Rivers flood, ocean front properties are susceptible to storm surge, hurricanes will affect low lying areas, and living in a forest or wild land and wildfire area that is known to be susceptible to drought and where fire on the landscape is common, — while not taking the necessary physical precautions is, at least in my mind, illogical and unwise, — to be kind.
Insurance carriers normally will provide would-be homeowners with information and advice in relation to buying property with considerable risks. The most honest of them will actually refuse your business if the risk is extreme or price an insurance policy so high, that any normal person will consider other options.
As a former Fire Chief and Fire Protection Planning Consultant, I can tell you up front that many people across North America clearly know that the location they want to live or build on or in, is fraught with risk, yet they will then go ahead and build, ignoring both advice and their own doubts about its rationality. Worse, they will then attempt to blame both the jurisdiction they built in and the insurance company that provided them the protection to build in the first place.
So Who Is To Blame When it All Goes To Hell
There is little doubt, for anyone with even the most modest of intellect, that building anywhere the aforementioned conditions exist is not in their best interests. However, what is even more galling is the fact that those who have the most money, are also the most entitled. They will argue that they have the right to build in a given location, irrespective of changing climate conditions and the apparently ever-worsening realities it imposes.

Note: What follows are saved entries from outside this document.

{"compound": "Ag1 Cl2 Li1", "space_group": "P-4m2, #115", "system": "neutral chlorine-site vacancy (V_{Cl}), supercell size: 32 atoms, reference: pure elements", "method": "HSE06", "formation energy [eV]": 3.41}
{"compound": "Co1 Ta1", "space_group": "P6_3/mmc, #194", "system": "neutral cobalt-on-tantalum antisite (Co_{Ta}) (16-fold site), 36-site supercell, μ_Co at the Co-rich limit", "method": "PBEsol", "formation energy [eV]": 0.36}
{"compound": "ordered LiCdP0.5Sb0.5", "space_group": "R3m, #160", "system": "neutral cadmium self-interstitial (Cd_{i}), supercell size: 24 atoms, reference: pure elements", "method": "PBEsol", "formation energy [eV]": 1.80}
{"compound": "ordered Zr0.5Ti1.5CS", "space_group": "P3m1, #156", "system": "neutral carbon-site vacancy (V_{C}) (next to 6 Ti), supercell size: 32 atoms, reference: pure elements", "method": "LDA", "remark": "doubtful: it includes the strain energy of another functional's geometry", "formation energy [eV]": 2.85}
{"compound": "Ni5 Sc4 Zn1", "space_group": "P4/mmm, #123", "system": "neutral carbon interstitial (C_{i}), supercell size: 40 atoms, reference: pure elements", "method": "SG4", "remark": "doubtful: it includes the strain energy of another functional's geometry", "formation energy [eV]": -0.21}
{"compound": "Ca2Ag5Zn2", "space_group": "P4/mmm", "system": "neutral Ag vacancy (next to 2 Zn), 36-atom cell, from the pure elements", "method": "PET-OMAD-S (machine-learned potential)", "formation energy [eV]": 0.63}
{"compound": "Hf2 Mg1 O5", "space_group": "Cmc2_1, #36", "system": "neutral hydrogen interstitial (H_{i}), supercell size: 32 atoms, reference: pure elements", "method": "PBEsol", "formation energy [eV]": 1.78}
{"compound": "rhombohedral perovskite lanthanum cobaltite", "system": "neutral lithium interstitial (Li_{i}), supercell size: 40 atoms, reference: pure elements", "method": "r²SCAN+rVV10", "remark": "doubtful: it includes the strain energy of another functional's geometry", "formation energy [eV]": 1.01}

Calculated properties

K$_{2}$MgTe$_{2}$ (space group #72) / HSE06 / calculated minimum direct band gap: 3.41 eV
Ba(O$_{2}$)$_{3}$ (space group #15) / HSE06 / calculated minimum direct band gap: 1.29 eV
Cu$_{2}$SiTe$_{2}$Se (space group #36) / HSE06 / calculated minimum direct band gap: 1.20 eV / calculated band gap with SOC: 0.95 eV
CaSn$_{2}$O$_{3}$ (space group #62) / HSE06 / calculated minimum direct band gap: 2.46 eV / calculated band gap with SOC: 2.42 eV / density: 4.75 g/cm3 / decomposition energy (negative if stable): 93 meV per atom
SrLa2Mg3Sb2O12 (space group P1) / r²SCANh / calculated minimum direct band gap: 5.33 eV / density: 5.95 g/cm3 / decomposition energy (negative if stable): 35 meV per atom
Ag$_{2}$B$_{2}$TeS$_{3}$ (space group #5) / r2SCAN / calculated minimum direct band gap: 1.82 eV
brownmillerite-type dicalcium aluminate / HSE06 / calculated minimum direct band gap: 5.32 eV
SrMnS$_{2}$ (space group #62) / HSE06 / calculated minimum direct band gap: 3.26 eV
BiZnO$_{3}$ (space group #146) / HSE06 / calculated minimum direct band gap: 2.25 eV
magnetoplumbite-type strontium hexaaluminate / HSE06 / calculated minimum direct band gap: 6.57 eV / calculated band gap with SOC: 6.57 eV; vs measured: band gap = 7.6 eV (magnetoplumbite, approximate)
CsYCdSe$_{3}$ (space group #63) / HSE06 / calculated minimum direct band gap: 3.14 eV; vs measured: optical gap = 2.54 eV (for light along the 11.1 Å axis, at an unstated temperature, by optical absorption, on a single crystal)
LiMgAlF6 (space group P321) / HSE06 / calculated minimum direct band gap: 10.52 eV
lithium antimonate (space group #161) / HSE06 / calculated minimum direct band gap: 3.98 eV / calculated band gap with SOC: 3.88 eV / density: 5.77 g/cm3 / decomposition energy (negative if stable): 27 meV per atom
MoSeS (space group P-3m1) / HSE06+D3 / calculated minimum direct band gap: 2.17 eV / density: 6.41 g/cm3 / decomposition energy (negative if stable): 20 meV per atom
Ca$_{3}$Al$_{2}$Si$_{3}$O$_{12}$ (space group #230) / HSE06 / calculated minimum direct band gap: 7.06 eV / density: 3.60 g/cm3 / decomposition energy (negative if stable): -7 meV per atom; vs measured: density = 3.59 g/cm³ (grossular, synthetic)
weberite-type La$_{3}$TaO$_{7}$ (space group #63) / HSE06 / calculated minimum direct band gap: 5.13 eV; vs measured: band gap = 4.6 eV (orthorhombic weberite)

Building in forested areas today, is without doubt a risky proposition. Building on low-lying islands, sandbars, mangrove swamps or in poorly protected communities where historical flooding records already exist, is to be blunt, stupid behaviour.
Being rich and entitled and arrogant, is even more foolhardy. Those that spend millions on property in locations like Malibu, should need to be self-insured. Building in canyons where drought combines with increased wind speeds and steep terrain, where low-humidity and drought occurs is, today, looking for trouble.
For those who still choose to live in these environments, there are mechanisms and systems that will help mitigate the risk, such as non-combustible construction, external structure sprinklers, fire deflectors, fire shutters and home coatings that offer intumescence. The problem is that jurisdictions are just as irrational as the homeowners and developers they court, allowing construction where no construction should be.
In some locations in Canada, as has been evidenced by the loss of whole communities like Lytton, British Columbia burned to the ground when climate change created unprecedented high temperatures, unheard of in Canada (52 C.) Fort McMurray, Slave Lake, Jasper, all in Alberta have seen massive damage and loss to wildfire.



It’s obviously way past time when ignorance can be used as an excuse. Today, if you want to build irresponsibly by design based on the known risks, then insurance companies and policy holders who choose to live in safer locations and take the necessary precautions should no longer under-right the losses and increases in insurance.
As an example of how massively climate change has affected wild land fires, in Canada in 2023, 17 million hectares or 42 million acres burned. Approximately nineteen times worse than on an average year! That is an area twice the size of Ireland.
Not climate change? Only a lunatic would believe that.
Insurance is a privilege, not a right. No insurance company should fear bankruptcy because it is required to protect irrational and ignorant behaviour.
Take responsibility for your own actions and be prepared to protect your property. Failure to do so is no one else’s fault, but yours.